» Parts of the exercise:
1. List all the presidents whose names appear in parentheses in the text on Donald Trump's presidency.
2. Give the name of the biographer of George Washington who is quoted in the text on Donald Trump's presidency.

President Donald Trump has signed into law a $1.5 trillion tax overhaul package. Trump touted the size of the tax cut, declaring to reporters in the Oval Office before he signed it Friday that "the numbers will speak."
Last week, Utah Senator Orrin Hatch stood on the White House lawn, opining that Donald Trump's presidency could be "the greatest presidency that we've seen, not only in generations, but maybe ever."
I beg to differ.
America has had its share of crooks (Warren G. Harding, Richard Nixon), bigots (Andrew Jackson, James Buchanan) and incompetents (Andrew Johnson, George W. Bush). But never before Donald Trump have we had a president who combined all of these nefarious qualities.
America's great good fortune was to begin with the opposite -- a superb moral leader. By June of 1775, when Congress appointed George Washington to command the nation's army, he had already "become a moral rallying post," as his biographer, Douglas Southall Freeman, described him, "the embodiment of the purpose, the patience and the determination necessary for the triumph of the revolutionary cause."
Washington won the war and then led the fledgling nation "by directness, by deference, and by manifest dedication to duty."
Some 240 years later, in the presidential campaign of 2016, candidate Trump was accused of failing to pay his income taxes. His response was "that makes me smart" -- thereby signaling to millions of Americans that paying taxes in full is not an obligation of citizenship.
Mr. Trump also boasted about giving money to politicians so they would do whatever he wanted. "When they call, I give. And you know what, when I need something from them two years later, three years later, I call them. They are there for me." In other words, it's perfectly OK for business leaders to pay off politicians, regardless of the effect on our democracy.
Mr. Trump sent another message by refusing to release his tax returns during the campaign or even after he took office, or to put his businesses into a blind trust to avoid conflicts of interest, and by his overt willingness to make money off his presidency by having foreign diplomats stay at his Washington hotel, and by promoting his various golf clubs.
These were not just ethical lapses. They directly undermined the common good by reducing the public's trust in the office of the president. As the New York Times editorial board put it in June 2017, "for Mr. Trump and his circle, what matters is not what's right but what you can get away with. In his White House, if you're avoiding the appearance of impropriety, you're not pushing the boundaries hard enough."

» Records supplied:
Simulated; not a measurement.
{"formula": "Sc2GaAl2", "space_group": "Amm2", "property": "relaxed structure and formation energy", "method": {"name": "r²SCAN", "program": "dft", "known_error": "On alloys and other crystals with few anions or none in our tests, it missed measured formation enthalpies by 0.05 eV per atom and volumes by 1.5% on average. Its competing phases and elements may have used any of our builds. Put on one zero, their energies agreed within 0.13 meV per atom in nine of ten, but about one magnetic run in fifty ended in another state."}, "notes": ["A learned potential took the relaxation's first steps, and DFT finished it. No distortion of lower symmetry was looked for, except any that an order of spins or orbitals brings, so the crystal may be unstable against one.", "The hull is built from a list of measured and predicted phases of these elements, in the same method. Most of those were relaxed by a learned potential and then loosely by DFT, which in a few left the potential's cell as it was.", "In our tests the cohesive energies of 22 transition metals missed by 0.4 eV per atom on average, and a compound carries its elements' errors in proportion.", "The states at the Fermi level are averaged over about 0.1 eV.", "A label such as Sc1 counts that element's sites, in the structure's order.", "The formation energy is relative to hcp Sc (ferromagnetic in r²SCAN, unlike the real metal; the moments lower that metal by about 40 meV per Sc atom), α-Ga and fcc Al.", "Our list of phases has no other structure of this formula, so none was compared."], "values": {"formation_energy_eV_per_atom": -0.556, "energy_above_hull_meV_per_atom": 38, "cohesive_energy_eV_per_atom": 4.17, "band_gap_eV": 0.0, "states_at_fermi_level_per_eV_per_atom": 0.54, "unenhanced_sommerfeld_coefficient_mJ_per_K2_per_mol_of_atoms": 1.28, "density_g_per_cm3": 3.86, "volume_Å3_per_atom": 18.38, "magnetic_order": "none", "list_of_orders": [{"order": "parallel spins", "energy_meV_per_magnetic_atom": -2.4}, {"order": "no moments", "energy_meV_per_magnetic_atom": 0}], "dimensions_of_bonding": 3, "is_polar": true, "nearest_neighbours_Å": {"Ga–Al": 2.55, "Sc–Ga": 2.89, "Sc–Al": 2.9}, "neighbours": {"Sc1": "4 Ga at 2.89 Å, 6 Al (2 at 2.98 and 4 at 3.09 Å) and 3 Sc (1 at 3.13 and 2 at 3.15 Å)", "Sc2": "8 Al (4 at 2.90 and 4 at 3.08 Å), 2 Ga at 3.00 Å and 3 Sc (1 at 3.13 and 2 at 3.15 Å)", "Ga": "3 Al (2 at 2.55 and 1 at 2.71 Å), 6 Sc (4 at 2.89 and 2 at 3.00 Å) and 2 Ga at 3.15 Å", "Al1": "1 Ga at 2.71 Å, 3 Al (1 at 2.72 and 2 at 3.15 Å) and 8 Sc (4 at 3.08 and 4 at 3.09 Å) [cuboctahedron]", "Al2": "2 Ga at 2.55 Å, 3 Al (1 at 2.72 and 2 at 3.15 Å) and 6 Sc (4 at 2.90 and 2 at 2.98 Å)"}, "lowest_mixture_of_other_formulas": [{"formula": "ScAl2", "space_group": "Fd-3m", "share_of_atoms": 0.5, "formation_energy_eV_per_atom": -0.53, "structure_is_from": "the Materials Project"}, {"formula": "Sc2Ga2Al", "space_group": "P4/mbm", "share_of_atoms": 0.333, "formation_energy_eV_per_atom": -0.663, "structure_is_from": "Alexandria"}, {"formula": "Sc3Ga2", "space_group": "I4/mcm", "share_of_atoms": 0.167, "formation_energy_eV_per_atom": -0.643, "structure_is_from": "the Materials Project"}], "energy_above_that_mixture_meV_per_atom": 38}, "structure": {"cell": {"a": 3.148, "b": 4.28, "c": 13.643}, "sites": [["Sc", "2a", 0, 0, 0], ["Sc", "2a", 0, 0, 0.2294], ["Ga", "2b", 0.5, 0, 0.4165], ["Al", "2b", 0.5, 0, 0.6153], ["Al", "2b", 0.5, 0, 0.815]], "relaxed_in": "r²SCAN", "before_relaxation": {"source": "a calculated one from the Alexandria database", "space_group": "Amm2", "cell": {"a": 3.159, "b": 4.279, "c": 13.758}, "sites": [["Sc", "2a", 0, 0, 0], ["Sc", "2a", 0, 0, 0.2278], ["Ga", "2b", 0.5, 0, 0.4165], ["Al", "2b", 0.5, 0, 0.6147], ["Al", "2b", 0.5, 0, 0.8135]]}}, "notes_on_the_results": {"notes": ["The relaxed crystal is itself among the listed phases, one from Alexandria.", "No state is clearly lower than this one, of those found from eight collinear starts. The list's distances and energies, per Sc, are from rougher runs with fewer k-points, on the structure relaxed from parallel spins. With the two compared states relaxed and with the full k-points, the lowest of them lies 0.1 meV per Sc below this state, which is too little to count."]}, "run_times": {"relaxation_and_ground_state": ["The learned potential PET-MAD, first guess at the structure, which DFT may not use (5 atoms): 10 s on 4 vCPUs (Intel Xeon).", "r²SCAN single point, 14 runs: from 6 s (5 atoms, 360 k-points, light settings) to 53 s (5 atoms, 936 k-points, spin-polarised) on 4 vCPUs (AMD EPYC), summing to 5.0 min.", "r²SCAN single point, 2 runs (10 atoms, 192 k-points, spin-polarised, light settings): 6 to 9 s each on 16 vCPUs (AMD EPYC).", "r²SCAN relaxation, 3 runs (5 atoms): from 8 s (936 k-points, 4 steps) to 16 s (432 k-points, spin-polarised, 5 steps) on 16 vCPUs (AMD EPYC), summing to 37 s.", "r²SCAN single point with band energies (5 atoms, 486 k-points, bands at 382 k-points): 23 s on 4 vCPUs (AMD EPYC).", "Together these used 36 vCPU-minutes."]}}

* * *

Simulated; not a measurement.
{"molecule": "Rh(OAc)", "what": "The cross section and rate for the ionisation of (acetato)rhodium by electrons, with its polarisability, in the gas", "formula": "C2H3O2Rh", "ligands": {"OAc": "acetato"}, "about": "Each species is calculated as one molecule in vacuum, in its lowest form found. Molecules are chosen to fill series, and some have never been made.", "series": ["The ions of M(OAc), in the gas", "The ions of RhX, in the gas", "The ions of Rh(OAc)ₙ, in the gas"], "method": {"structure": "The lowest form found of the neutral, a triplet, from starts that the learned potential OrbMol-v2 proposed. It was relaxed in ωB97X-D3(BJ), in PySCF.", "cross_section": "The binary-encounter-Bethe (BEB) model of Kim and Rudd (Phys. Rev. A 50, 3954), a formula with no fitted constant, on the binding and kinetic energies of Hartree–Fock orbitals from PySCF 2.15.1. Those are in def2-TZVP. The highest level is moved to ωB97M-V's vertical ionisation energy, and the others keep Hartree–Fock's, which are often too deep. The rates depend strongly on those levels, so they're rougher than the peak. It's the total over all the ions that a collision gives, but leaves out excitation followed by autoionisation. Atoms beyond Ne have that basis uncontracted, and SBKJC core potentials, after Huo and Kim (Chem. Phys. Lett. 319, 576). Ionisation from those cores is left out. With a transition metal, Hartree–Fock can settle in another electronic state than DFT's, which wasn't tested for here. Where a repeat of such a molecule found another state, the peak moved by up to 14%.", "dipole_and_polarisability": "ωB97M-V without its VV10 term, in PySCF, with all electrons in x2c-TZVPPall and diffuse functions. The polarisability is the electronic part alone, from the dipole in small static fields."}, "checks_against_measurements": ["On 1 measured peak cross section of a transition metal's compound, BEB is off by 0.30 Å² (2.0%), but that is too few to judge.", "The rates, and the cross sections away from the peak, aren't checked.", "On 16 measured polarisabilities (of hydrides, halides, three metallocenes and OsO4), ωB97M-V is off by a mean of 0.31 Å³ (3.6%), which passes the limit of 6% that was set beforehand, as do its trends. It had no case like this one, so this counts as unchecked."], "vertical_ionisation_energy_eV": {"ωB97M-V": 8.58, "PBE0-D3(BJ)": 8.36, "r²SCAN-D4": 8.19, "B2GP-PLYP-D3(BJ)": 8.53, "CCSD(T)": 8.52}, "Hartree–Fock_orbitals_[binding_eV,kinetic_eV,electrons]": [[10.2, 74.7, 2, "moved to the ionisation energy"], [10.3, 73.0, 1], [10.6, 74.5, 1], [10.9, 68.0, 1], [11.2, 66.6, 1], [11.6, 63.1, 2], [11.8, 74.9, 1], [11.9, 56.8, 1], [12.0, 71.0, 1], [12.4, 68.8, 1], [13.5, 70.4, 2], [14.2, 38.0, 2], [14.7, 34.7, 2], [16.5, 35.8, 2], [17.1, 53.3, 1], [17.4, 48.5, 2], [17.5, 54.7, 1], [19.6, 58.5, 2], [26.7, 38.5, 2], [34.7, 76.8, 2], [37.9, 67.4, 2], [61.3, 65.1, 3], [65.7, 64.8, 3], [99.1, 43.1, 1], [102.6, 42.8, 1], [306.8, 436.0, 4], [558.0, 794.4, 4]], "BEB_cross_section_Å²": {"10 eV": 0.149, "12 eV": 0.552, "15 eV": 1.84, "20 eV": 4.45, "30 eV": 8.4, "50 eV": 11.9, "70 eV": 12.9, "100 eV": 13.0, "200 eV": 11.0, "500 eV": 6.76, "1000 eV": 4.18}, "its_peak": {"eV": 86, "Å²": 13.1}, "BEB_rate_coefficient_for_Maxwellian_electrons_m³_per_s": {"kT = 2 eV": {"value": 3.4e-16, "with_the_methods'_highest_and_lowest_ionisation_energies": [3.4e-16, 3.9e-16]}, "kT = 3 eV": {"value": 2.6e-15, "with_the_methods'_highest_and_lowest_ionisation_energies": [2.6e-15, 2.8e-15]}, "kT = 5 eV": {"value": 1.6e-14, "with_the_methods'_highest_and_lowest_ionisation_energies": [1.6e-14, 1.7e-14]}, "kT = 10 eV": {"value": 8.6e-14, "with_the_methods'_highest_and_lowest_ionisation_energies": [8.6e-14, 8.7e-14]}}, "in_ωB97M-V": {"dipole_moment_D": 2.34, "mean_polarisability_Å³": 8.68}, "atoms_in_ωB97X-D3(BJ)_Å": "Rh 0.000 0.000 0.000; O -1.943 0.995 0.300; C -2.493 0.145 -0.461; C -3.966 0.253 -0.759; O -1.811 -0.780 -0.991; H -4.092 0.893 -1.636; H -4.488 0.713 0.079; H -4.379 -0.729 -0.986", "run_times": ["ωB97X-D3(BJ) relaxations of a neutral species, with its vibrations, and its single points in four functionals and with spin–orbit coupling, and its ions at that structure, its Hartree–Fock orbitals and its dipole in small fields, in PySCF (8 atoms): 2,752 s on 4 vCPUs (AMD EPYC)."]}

» Responses:
1. Warren G. Harding, Richard Nixon, Andrew Jackson, James Buchanan, Andrew Johnson, George W. Bush

2. Douglas Southall Freeman